Generic or Name Brand?
For the career path I have chosen, I believe it is beneficial to be more specialized rather than generic. “In general, job applicants have to be reasonably competent at a range of genres.” (Gershon 1138). When it comes to listing my skills and work history these experiences need to be relevant in some way to the company I am applying. I expect this will come with some difficulty because currently I have only had one internship that directly relates to my career path. I have had many jobs in the past and I learned very valuable skills, but the hard part is predicting if these skills are just as valuable to potential employers. “Skills that you use to accomplish a task in one type of job may not easily be interpreted by those hiring as relevant for another context, even if they seem like the same skills to you.” (Gershon 1303). For example, as I was revising my resume I debated whether I should remove my experience working in a fast food restaurant because it’s not relevant to my future career plans, as according to Gershon, “These days, applicants are strongly encouraged only to put down the jobs that are relevant for the potential employer — not every job in someone’s past should be listed.” (Gershon 1196). The readings for this week helped me realize the importance of being flexible when applying for jobs. Each resume you submit should be tailored to that specific position and the skills you already have can be reworded to fit the position.

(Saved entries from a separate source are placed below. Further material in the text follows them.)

N 5.201 8.078 10.922
N 10.07 1.287 11.049
N 3.903 2.753 11.017
N 6.124 5.002 10.954
N 7.421 10.411 11.04
N 4.251 11.04 11.002
N 1.682 0.441 11.102
N 7.035 1.985 11.056
N 0.818 3.483 11.135
N 2.97 5.822 11.061
N 2.176 8.792 11.091
N 10.556 9.748 11.2
Ga 10.965 4.86 11.502
Ga 6.977 8.597 11.541
Ga 6.454 0.174 11.554
Al 8.787 2.571 11.557
Ga 5.673 3.232 11.611
Ga 7.866 5.619 11.562
Ga 4.788 6.271 11.559
Ga 10.099 7.894 11.57
Al 3.922 9.263 11.604
Ga 3.468 0.948 11.715
Al 0.347 1.695 11.655
Ga 2.6 4.033 11.735
Al 1.669 7.059 11.67
Ga 9.128 11.016 11.729
Ga 0.933 10.103 11.858
H 0.236 1.533 13.242
H 3.682 1.142 13.294
N 6.065 0.071 13.384
N 8.947 2.937 13.361
N 10.785 5.196 13.431
N 6.969 8.279 13.432
N 8.064 5.771 13.487
N 4.978 6.119 13.483
N 9.999 7.808 13.462
N 1.414 7.095 13.561
N 4.054 8.689 13.576
N 2.954 4.28 13.714
N 9.008 0 13.784
N 5.554 3.174 13.768
H -0.036 4.521 13.846
N 1.56 9.779 13.839
Si 9.143 4.557 13.894
H 6.536 3.418 13.955
Si 8.397 7.422 13.968
H 4.241 9.629 13.964
Si -0.226 6.827 14.094
Si 5.491 7.638 14.054
H 0.463 2.659 14.286
Si 4.59 4.677 14.272
Si 2.388 8.31 14.331
H 9.285 10.955 14.337
Si 5.61 1.382 14.433
Si 6.929 11.233 14.426
Si 8.84 1.721 14.541
N 0.529 3.397 15.005
N 7.256 1.419 15.119
Si 0.897 10.564 15.133
Si 2.097 3.974 15.201
N 1.521 0.777 15.373
N 9.197 4.306 15.561
N 10.671 10.618 15.559
N 3.281 2.81 15.732
N 8.473 7.936 15.65
N 6.502 10.233 15.699
N 4.634 0.534 15.754
N 10.086 1.81 15.76
N -0.42 6.794 15.845
N 5.726 7.681 15.772
Si 10.585 3.431 16.008
N 4.648 4.874 15.995
N 2.815 7.984 16.033
Si -0.109 0.783 16.133
Si 2.999 1.198 16.124
H 9.108 5.144 16.116
Si 7.061 8.702 16.208
N 1.882 5.295 16.317
Si 9.776 7.616 16.707
Si 4.391 7.947 16.741
Si 5.24 10.906 16.746
H 7.052 5.414 16.823
N 1.29 9.984 16.781
H 6.365 2.148 16.942
Si 4.473 3.397 16.893
Si 0.38 5.746 17.021
Si 3.386 5.452 17.121
Si -0.358 10.185 17.182
N 4.234 9.591 17.368
N 11 4.181 17.463
Si 2.493 9.099 17.496
N 5.628 2.416 17.6
N 2.571 1.401 17.776
N 9.274 6.426 17.83
N 10.282 8.901 17.808
N -0.114 0.321 17.867
N 7.223 9.032 17.878
N 6.846 0.221 17.983
N 4.098 6.718 17.998
H 1.966 0.669 18.13
N 3.409 4.045 18.1
Si 7.751 5.721 18.071
H 8.712 1.996 18.479
N 0.394 6.702 18.469
Si 7.444 10.543 18.686
Si 2.586 2.758 18.826
Si 9.913 3.823 18.837
Si 5.886 1.29 18.998
N 9.586 2.149 18.98
N 8.211 4.349 18.999
N 6.805 6.701 19.077
Si 10.316 6.441 19.194
N 2.051 8.696 19.207
Si 10.416 0.698 19.3
Si 6.58 8.34 19.307
Si 5.125 6.432 19.425
N 9.031 10.721 19.364
Si 10.046 9.283 19.483
N 4.954 -0.056 19.767
N 1.16 2.997 19.806
Si 1.467 7.048 19.82
N 3.712 2.307 20.021
N 5.442 4.814 20.009
N 10.62 4.916 19.955
N 9.593 7.733 20.121
N 5.04 8.089 20.068
N 6.751 9.869 20.115
N 6.358 2.433 20.245
Si 7.09 3.998 20.236
N 2.102 0.254 20.343
Si 0.814 4.621 20.424
Si 1.703 9.975 20.425
N -0.074 9.782 20.479
Si 3.731 0.709 20.633
Si 4.857 3.327 20.634
Si 4.795 9.766 20.625
Si 1.116 1.556 20.926
N 10.989 0.903 21.03
H -0.418 10.609 20.989
N 0.62 7.317 21.438
H 0.198 8.252 21.426
N 3.146 9.861 21.502
Si 8.934 7.504 21.645
Si 7.233 10.181 21.747
N 8.363 0.316 22.039
N 7.386 4.341 21.972
N 0.696 4.795 22.166
N 8.146 8.794 22.244
N 5.537 10.18 22.213
N 4.052 0.921 22.308
N 4.519 3.634 22.283
N 9.571 6.065 22.336
H 7.579 0.846 22.446
Si 9.815 1.244 22.405
N 1.672 2.282 22.391
N 10.109 3.018 22.392
H 5.493 6.12 22.367
Si -0.124 6.222 22.604
Si 8.96 4.368 22.713
Si 5.784 4.734 22.792
Si 4.043 10.817 22.797
Si 3.423 2.392 22.901
Si 0.371 3.314 22.918
H 1.916 8.648 23.617
H 10.275 9.459 23.601
H 7.898 7.251 23.745
H 4.993 7.877 23.674

O -1.962 8.959 17.443
O 3.653 6.782 17.522
O -11.715 6.711 17.734
O -9.361 7.991 17.788
Si -4.398 4.643 17.948
Si 0.19 5.721 18.101
Si -3.359 9.232 18.22
Si -7.837 7.804 18.331
Si 4.892 6.81 18.556
O -4.064 6.051 18.685
O -3.473 10.753 18.723
O 0.743 7.035 18.81
O -4.26 3.442 18.986
O -7.142 9.112 18.962
O -0.388 4.655 19.145
O -1.145 2.184 19.377
O -7.857 6.628 19.445
O 4.697 5.612 19.595
O -3.404 8.381 19.646

A periodic cell (Al60Cu29O60Si26), relaxed in r2SCAN with the first 33 atoms held:
175
Lattice="6.0007 6.0007 0 -12.0015 6.0007 0 0.1169 0.6609 22.6178" pbc="T T T"
Al 0.619 3.66 0.053
Al -5.55 5.508 0.087
Al 3.239 3.536 0.199
Al -7.924 4.222 0.271
Cu -5.971 8.107 0.367
Cu 0.267 1.267 0.821
Al 4.254 6.035 0.824
Al -0.19 6.169 0.822
Cu -5.81 2.96 0.87
Al -7.875 6.956 1.012
Cu -3.74 4.125 1.244
Al -4.161 9.247 1.242
Si 0.973 8.276 19.82
Si -8.948 5.575 20.029
Si -3.844 6.82 20.084
Si -0.735 3.488 20.204
Si -7.188 10.127 20.227
O -0.461 8.734 20.315
O -10.153 6.341 20.795
O -2.442 6.659 20.939
O -5.091 6.608 21.023
O 2.003 7.923 21.016
O -8.457 9.69 21.11
O -2.273 10.514 21.092
O 0.512 3.317 21.195
O -2.027 3.926 21.155
Al -1.923 8.589 21.187
O -5.868 10.186 21.176
Cu -9.641 8.009 22.038
Al -5.25 11.638 22.083
Al -3.192 2.905 22.272
Al -2.028 5.475 22.258
Cu 2.129 6.307 22.436
Cu -2.01 7.807 1.093
Cu -9.868 5.68 1.4
Cu -1.149 3.58 1.746
Cu -4.205 6.747 1.767
Cu 1.933 7.02 1.81
Cu -7.167 9.673 1.971
Al -2.235 5.645 2.868
Al 0.84 4.769 2.982
Al -5.188 4.762 3.099
Al -6.137 7.677 3.131
Al -0.205 7.7 3.106
Al -0.286 1.61 3.158
Al -9.252 8.826 3.214
Al -3.2 2.816 3.255
Al 3.792 5.619 3.343
Al -8.092 5.731 3.283
Al -3.028 8.549 3.352
Al -5.06 10.505 3.378
Cu -7.092 3.711 4.196
Cu -1.12 3.71 4.239
Cu -10.199 6.691 4.17
Cu 1.822 6.718 4.29
Cu -4.153 6.664 4.373
Cu -7.145 9.658 4.444
Al -5.059 2.759 5.45
Al -0.169 5.715 5.427
Al -2.091 1.651 5.503
Al 0.915 2.691 5.483
Al -3.148 4.678 5.494
Al -6.174 5.76 5.491
Al -8.159 7.651 5.525
Al -3.2 10.607 5.477
Al 2.777 4.619 5.636
Al -2.088 7.541 5.589
Al -5.128 8.698 5.615
Al -6.212 11.746 5.569
Cu -1.116 9.661 6.546
Cu -1.109 3.675 6.629
Cu -10.15 6.639 6.681
Cu 1.897 6.711 6.748
Cu -4.179 6.698 6.886
Cu -7.191 9.705 6.89
Al -5.028 4.51 7.747
Al -7.962 5.773 7.654
Al -0.214 7.511 7.745
Al 0.905 4.659 7.789
Al -3.107 8.78 7.838
Al -3.075 2.719 7.896
Al -2.128 5.659 7.932
Al -5.115 10.578 7.909
Al -0.059 1.675 8.006
Al 3.95 5.813 7.987
Al -9.236 8.661 8.046
Al -6.221 7.778 8.058
Cu -0.995 9.549 8.858
Cu -1.093 3.74 9.025
Cu -10.048 6.426 9.091
Cu 1.929 6.683 9.235
Si -4.203 6.828 9.377
Cu -7.232 9.797 9.443
Al 0.864 8.711 10.032
Al -2.696 10.612 10.017
Al -7.993 7.22 10.096
Al -6.072 5.347 10.25
Al 0.856 4.185 10.381
Al -2.004 7.887 10.383
Al -2.354 2.515 10.594
Al -5.565 11.204 10.599
Al -5.727 8.345 10.847
Al -1.621 5.322 10.876
Al 3.355 5.565 10.857
Al 1.582 1.862 10.999
O -5.257 4.02 11.416
O -2.506 9.462 11.485
O 4.149 7.166 11.718

Relaxed point defects in InGeS3 (P-31m)

Each is one defect in a periodic cell, named by the atoms that it adds and removes. Nearby atoms may have rearranged, and its site needn't be the most stable one. Unless it was free, the lattice is the bulk crystal's, which may come from another functional.

S in place of one In atom (Ge12In11S37, charge +1), relaxed in r2SCAN+rVV10:
60
Lattice="9.4465 5.4539 0 0 10.9078 0 0 0 13.0974" pbc="T T T"
In 0.009 7.286 0.003
In 3.169 12.721 0
In 6.297 14.54 0.015
Ge 0.04 0.03 1.143
Ge 3.109 5.461 1.175
Ge 6.315 10.87 1.176
S 1.948 3.58 1.633
S 8.406 7.426 1.601
S 8.531 10.782 1.637
S 5.281 5.415 1.716
S 2.042 7.341 1.689
S 5.222 8.997 1.678
S 2.193 10.901 1.683
S 5.253 12.753 1.721
S 8.372 14.531 1.695
S 4.234 3.591 4.833
S 0.983 5.477 4.844
S 7.29 5.484 4.834
S 7.393 9.04 4.842
S 1.084 1.884 4.864
S 4.226 7.339 4.87
S 1.099 9.044 4.857
S 4.134 10.922 4.852
S 7.384 12.782 4.853
Ge 0.002 0.001 5.381
Ge 3.144 5.454 5.379
Ge 6.298 10.902 5.379
In 6.292 3.637 6.534
In 6.3 7.268 6.547
In 9.442 9.095 6.548
In 3.153 12.722 6.548
In 0.003 7.266 6.55
In 3.147 9.093 6.562
Ge 3.148 5.451 7.717
Ge 9.445 5.455 7.718
Ge 6.303 10.909 7.715
S 2.067 3.567 8.234
S 5.312 5.427 8.241
S 8.349 7.319 8.25
S 5.226 9.025 8.243
S 5.206 12.773 8.242
S 8.359 14.48 8.225
S 2.051 7.31 8.262
S 2.158 10.894 8.261
S 8.463 10.887 8.255
S 4.249 3.559 11.406
S 7.254 5.472 11.401
S 4.192 7.311 11.392
S 1.1 9.076 11.376
S 4.184 10.896 11.381
S 7.407 12.798 11.422
S 1.007 1.984 11.463
S 0.927 5.376 11.466
S 7.521 9.029 11.483
Ge 3.137 5.407 11.936
Ge 9.418 5.477 11.904
Ge 6.341 10.917 11.943
In 6.267 7.248 13.088
In 3.154 9.092 13.081
S 9.428 9.086 13.094

S in place of one In atom (Ge12In11S37, charge -1), loosely relaxed in r2SCAN+rVV10:
60
Lattice="9.4465 5.4539 0 0 10.9078 0 0 0 13.0974" pbc="T T T"
In 6.345 14.514 0.015
In 6.427 7.165 0.336
Ge 3.119 5.369 1.116
Ge 0.015 10.818 1.228
Ge 6.256 10.898 1.16
S 8.515 10.723 1.456
S 8.474 14.257 1.531
S 2.059 7.267 1.618
S 2.003 3.572 1.698
S 2.211 10.844 1.675
S 5.222 12.762 1.712
S 5.255 5.314 1.777
S 5.233 9.038 1.778
S 8.273 6.948 2.118
S 0.963 5.488 4.842
S 4.223 7.336 4.845
S 1.047 9.071 4.808
S 4.115 10.948 4.84
S 1.047 1.89 4.869
S 4.226 3.588 4.873
S 7.224 5.449 4.917
S 7.37 9.054 4.856
S 7.355 12.797 4.86
Ge 3.13 5.46 5.368
Ge 9.403 5.465 5.389
Ge 6.274 10.919 5.379
In 3.118 1.834 6.548
In 3.121 9.113 6.493
In 9.423 9.103 6.55
In 9.424 12.753 6.528
In 6.277 3.652 6.598

Relaxed structures: amorphous SiO2/HfO2 with an oxide layer of 50% Ce and 50% La

Each slab has the added oxide between SiO2 below and HfO2 above. Learned potentials melted, quenched and relaxed it. DFT then relaxed only its middle, for up to 12 steps.

A slab (Ce4Hf24La4O110Si24), relaxed in r2SCAN:
166
Lattice="10.5 0 0 0 10.5 0 0 0 29" pbc="T T F"
O 6.755 5.609 5.115
O 3.919 6.022 5.106
O 9.316 6.219 5.123
O 10.026 8.776 5.122
O 8.464 3.611 5.29
O 1.366 6.71 5.288
O 8.96 0.891 5.504
Si 8.218 5.173 5.689
Si 10.4 7.28 5.69
O 2.693 2.35 5.802
Si 5.292 5.45 5.789
O 5.055 3.831 5.856
O 0.951 0.298 5.97
Si 9.948 10.167 5.972
Si 2.692 6.386 6.14
Si 8.991 2.382 6.209
O 4.995 1.237 6.497
Si 4.161 2.634 6.474
O 0.071 2.704 6.481
Si 1.38 1.749 6.568
O 3.12 7.67 7.034
O 5.299 9.043 7.108
O 2.547 5.173 7.233
O 5.401 6.365 7.156
O 8.339 5.241 7.308
O 10.437 7.407 7.32
O 9.418 9.768 7.47
Si 5.199 0.071 7.623
O 8.08 2.36 7.563
Si 4.609 7.704 7.691
O 3.86 3.095 7.996
O 1.715 1.569 8.131
O 6.625 0.3 8.33
Si 9.597 8.398 8.32
O 3.906 0.121 8.601
Si 3.162 4.442 8.561
O 8.208 7.57 8.589
Si 8.342 5.941 8.748
Si 7.591 1.469 8.834
Si 2.834 1.119 9.274
O 4.657 7.794 9.308
O 7.035 5.206 9.386
O 4.118 5.335 9.504
O 1.901 4.139 9.564
O 8.847 0.931 9.703
O 9.581 5.69 9.743
O 10.116 8.99 9.731
O 6.554 2.295 9.77
O 3.763 2.152 10.201
O 2.103 0.24 10.435
Si 4.407 6.644 10.456
Si 9.303 10.126 10.618
Si 5.273 2.269 10.811
Si 6.623 4.968 10.925
Si 1.615 3.951 11.166
O 1.043 2.454 11.345
O 5.801 6.323 11.278
O 8.011 9.54 11.323
O 5.661 3.753 11.435
Si 9.476 5.603 11.382
O 3.365 7.228 11.519
Si 1.297 0.912 11.721
O 8.07 4.727 11.669
O 10.343 0.194 11.75
O 0.345 4.829 11.766
O 5.437 1.174 11.964
O 2.772 4.448 12.15
O 9.447 6.947 12.196
La 3.947 9.496 12.437
O 2.25 0.764 12.998
La 7.421 2.246 13.132
La 7.893 8.326 13.188
O 1.845 8.547 13.441
Ce 2.131 6.184 13.453
O 5.575 8.046 13.538
O 7.41 0.171 13.999
O 8.385 4.524 14.376
O 6.039 3.379 14.606
O 9.86 9.254 14.601
O 9.293 1.81 14.683
O 4.215 9.908 14.721
O 1.264 4.842 14.808
Si 0.941 8.79 14.793
La 3.178 1.354 15.159
O 3.472 6.483 15.21
O 0.881 7.248 15.328
Si 7.077 4.366 15.363
Hf 8.638 0.08 15.511
Ce 10.142 3.608 15.478
Ce 5.001 8.082 15.554
O 1.595 9.851 15.832
O 1.397 2.414 15.997
O 6.621 5.837 15.956
O 7.193 9.166 16.123
O 7.796 3.463 16.561
Ce 2.021 6.222 17.028
O 3.2 8.137 17.397
O 8.387 0.638 17.511
O 3.113 0.951 17.594
O 0.23 4.147 17.649
O 2.906 4.235 17.632
O 5.654 7.882 17.828
O 0.534 0.824 17.928
O 5.877 0.88 17.931
O 5.604 4.239 17.919
O 0.602 7.985 17.858
Hf 1.783 9.671 17.943
Hf 6.748 6.065 18.036
Hf 1.737 2.577 18.056
Hf 6.95 2.638 18.23
Hf 7.063 9.513 18.173
O 8.16 7.539 18.284
O 8.013 4.847 18.859
O 3.143 6.2 19.213
Hf 9.643 0.787 19.346
Hf 4.367 0.878 19.336
Hf 4.184 4.384 19.325
Hf 4.243 7.894 19.333
Hf 9.757 4.261 19.426
Hf 9.804 7.921 19.373
O 8.502 2.464 19.455
O 3.169 9.656 19.484
O 3.179 2.581 19.562
O 8.492 9.634 19.591
O 0.507 2.598 19.818
O 0.119 6.079 19.827
O 5.637 6.145 19.797
O 0.509 9.61 19.826
O 5.7 9.574 19.802
O 5.686 2.593 19.874
O 4.505 0.846 21.495
O 9.756 0.851 21.492
O 4.509 4.347 21.495
O 9.759 4.353 21.494
O 9.763 7.845 21.495
O 4.511 7.852 21.498
O 1.78 0.846 21.688
O 7.03 0.847 21.691
O 1.784 4.347 21.69
O 7.034 4.348 21.689
O 1.789 7.846 21.689
O 7.036 7.845 21.691
Hf 0.666 2.597 21.976
Hf 5.916 2.598 21.979
Hf 0.668 6.098 21.979
Hf 5.92 6.096 21.979
Hf 0.669 9.595 21.975
Hf 5.917 9.595 21.98
Hf 3.252 0.845 23.077
Hf 8.501 0.847 23.077
Hf 3.252 4.344 23.079
Hf 8.503 4.347 23.078
Hf 3.255 7.845 23.08
Hf 8.505 7.846 23.079
O 4.543 2.596 23.447
O 9.793 2.599 23.445
O 4.546 6.094 23.448
O 9.796 9.599 23.443
O 2.103 2.594 23.505
O 7.353 2.599 23.506
O 2.105 6.097 23.509
O 7.356 6.096 23.508
O 9.797 6.097 23.451
O 2.104 9.595 23.504
O 4.546 9.598 23.453
O 7.355 9.595 23.505

A slab (Ce4Hf24La4O110Si24), relaxed in r2SCAN:
166
Lattice="10.5 0 0 0 10.5 0 0 0 29" pbc="T T F"
O 10.09 9.16 5.015
O 9.346 1.275 5.099
O 10.116 6.56 5.084
O 9.196 4.045 5.23
O 2.081 8.043 5.324
Si 0.441 7.893 5.596
O 7.469 5.895 5.765
Si 9.2 10.285 5.791
Si 9.087 5.543 5.876
O 4.703 9.292 5.915
O 7.614 9.796 5.887
Si 9.341 2.633 6.02
O 5.853 1.203 6.081
O 4.55 5.86 6.071
Si 3.198 8.731 6.396
Si 6.062 10.117 6.426
O 5.995 3.833 6.542
Si 6.083 5.442 6.538
O 0.166 2.857 6.922
Si 6.465 2.39 7.024
O 8.076 2.392 6.999
O 2.293 9.936 6.991
O 0.282 7.858 7.238
O 10.027 10.475 7.196
O 1.754 5.787 7.339
Si 3.392 6.002 7.273
O 9.614 5.577 7.452
O 3.493 7.612 7.549
Si 1.002 10.329 7.89
O 6.267 6.156 7.981
Si 0.398 6.431 8.048
O 6.15 9.936 8.043
O 3.85 4.76 8.242
O 1.461 1.271 8.472
O 6.029 2.026 8.542
Si 0.568 2.601 8.464
O 1.491 3.827 8.969
O 0.815 9.37 9.225
Si 2.991 4.066 9.453
Si 6.542 6.623 9.498
O 3.612 2.587 9.622
O 9.916 2.67 9.589
O 0.388 6.494 9.597
Si 6.054 9.679 9.652
Si 5.03 1.883 9.785
O 5.703 8.017 9.826
O 8.116 6.756 9.898
O 4.849 0.288 10.101
O 7.754 3.798 10.097
O 5.779 5.487 10.433
Si 9.591 6.533 10.598
O 7.168 10.026 10.711
Si 9.2 3.495 10.798
O 3.043 5.014 10.762
Si 0.587 9.138 10.816
O 5.678 2.696 11.072
Si 6.528 4.126 11.091
O 9.69 5.037 11.228
O 10.03 7.927 11.324
O 2.084 8.735 11.427
O 0.075 10.487 11.484
Ce 3.865 6.673 11.81
O 9.155 2.571 12.12
O 7.024 4.615 12.485
La 6.203 0.461 12.703
O 4.257 9.43 12.807
Si 2.679 9.127 12.951
Hf 10.188 1.055 13.079
O 4.959 6.321 13.329
O 1.024 2.487 13.55
O 8.353 0.266 13.619
O 2.622 7.606 13.625
O 1.708 10.178 13.667
O 5.807 2.501 13.908
O 0.996 5.111 14.169
La 7.647 4.278 14.558
Si 0.737 3.625 14.664
O 10.294 0.815 15.197
O 8.928 6.476 15.161
O 6.117 0.467 15.399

“Figuring out what makes you distinctive is an act of interpretation.” (Gershon 1064). Another difficult hurdle to overcome is making your application stand out from the rest without going too far. I feel like I have a lot of the hard skills that are required of those in my perspective field and I have the experience to back it up. To accentuate on my strengths in my resume I put the skills I am most confident in at the top and I included a link to my Linkedin profile where I have added projects that showcase the work I did at my internships.
Gershon, Ilana. Down and Out in the New Economy: How People Find (or Don’t Find) Work Today. The University of Chicago Press, 2017.